Alan Zendell, May 6, 2024
I was an undergraduate at Columbia College from 1960 to 1964. Columbia College was then the men’s undergraduate arts and sciences part of Columbia University. With just under 3,000 students, it represented about 8% of the total student body when I was there. We were very young – many incoming freshman were only seventeen or even younger – and like most kids in the early sixties, there was a lot we were passionately angry about.
In my class, the angry passion had an anti-military tone. Fifteen years after the end of WW2, six after Korea, most of us had lost family members or had seen fathers and uncles return home with physical injuries or psychological and neurological traumas. With nothing better to do when we were done studying, we staged protests against the Reserve Officers’ Training Corps (ROTC.)
Columbia was expensive, especially for a kid like me whose family never had a penny to spare and who could have gone to City College for free. ROTC offered to pay students’ expenses in exchange for a year of military service for each year of support they received. In today’s world, that sounds like a fair offer, but in the early sixties, with civil rights workers being murdered, our growing involvement in Vietnam, and the Russians arming Cuba with missiles, the largely left-wing student body needed a target for their anxiety, and ROTC fit the bill perfectly.
I confess: the protests were fun and a welcome relief from the stress of studying physics and math in the pressure cooker environment that was Columbia. When there were no ROTC people around to harass, we remembered that Barnard College was just across Broadway, so we went on late night panty raids, which tells you how seriously we took our protests. That sounds benign, but the seeds of much louder and more violent protests had been sown, and the year after I graduated, Columbia erupted in demonstrations that looked a lot like the ones we’ve seen in 2024, and the same thing happened later at Cornell, the year after I graduated.
Columbia student Mark Rudd had founded the Weathermen from the ranks of the anti-war group Students for a Democratic Society. From 1965 on, they were among the loudest and most violent groups protesting the Vietnam War. At Cornell, in rural central New York, there was less to protest directly, so the demonstrators tried hatching a plot to blow up the Niagara Power Station.
Sixty years later, Columbia was again at the center of a storm of protests that spread around the world, this time, allegedly, in support of Palestinian civilians in Gaza. In the sixties, Mark Rudd was one of many home-grown activists, but it was clear that he and his followers were also being aided and incited by political agitators not connected to the university. The pro-Palestinian protestors are also largely radical students, but in recent days, local police departments have reported that more than half the people arrested on campuses were outsiders.
Many Americans, including people like me, Jews who have supported Israel throughout our lives, look on the current protests with two minds. One is extremely sympathetic to the plight of Palestinian civilians who are becoming collateral damage in Israel’s attempt to defang and eradicate Hamas. We do not approve of much of the tactics being used in Gaza by the Israeli Defense Force.
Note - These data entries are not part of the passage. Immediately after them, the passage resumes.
Computed values

| Formula | Space group | Case | Theory | Remark | Result | experiment |
|---|---|---|---|---|---|---|
| orthorhombic BeMg11O36Zn24 | #42 | - | r²SCANh | - | atomic volume 11.6 Å³ per atom | - |
| tetragonal Li12Na3O16RbSi4 | #87 | - | r²SCAN | - | calculated smallest direct gap 5.68 eV | - |
| ternary skutterudite Rh2Ge3S3 | R-3 | - | G0W0 with spin-orbit coupling | - | calculated E_gap 1.17 eV | - |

Like the protestors, we are horrified by the thousands of deaths and injuries suffered by Gazan civilians.
But unlike the protestors, we have not forgotten how this all began. All the death and destruction in Gaza stems from the unprovoked terror attack by Hamas that killed more than 1,200 Israeli citizens, injured thousands more, and resulted in more than 300 being taken hostage. We support the destruction of Hamas. In that regard, Gazans have only themselves to blame, because they chose Hamas to lead them. Hamas has never been secretive about it’s attitude toward Israel, yet, despite the fact that tens of thousands of Palestinians crossed the border every day to work in Israel, they did nothing to rein in the terrorists who run Hamas.
I’m reminded of the way Americans thought about German civilians after the Nazi atrocities in WW2. Hitler came to power because the majority of Germans voted for and supported him and his policies. No one advocated the wanton slaughter of “innocent” Germans after the war, but it was difficult to have a lot of sympathy for the survivors wandering destroyed German cities.
The pro-Palestinian protestors have a point, but they’ve made it loud and clear over the past few weeks. They would do their movement more good, now, by leaving our campuses and remembering who is really to blame. When they speak out against Hamas and Iran, I’ll be able to hear their anger with an open mind.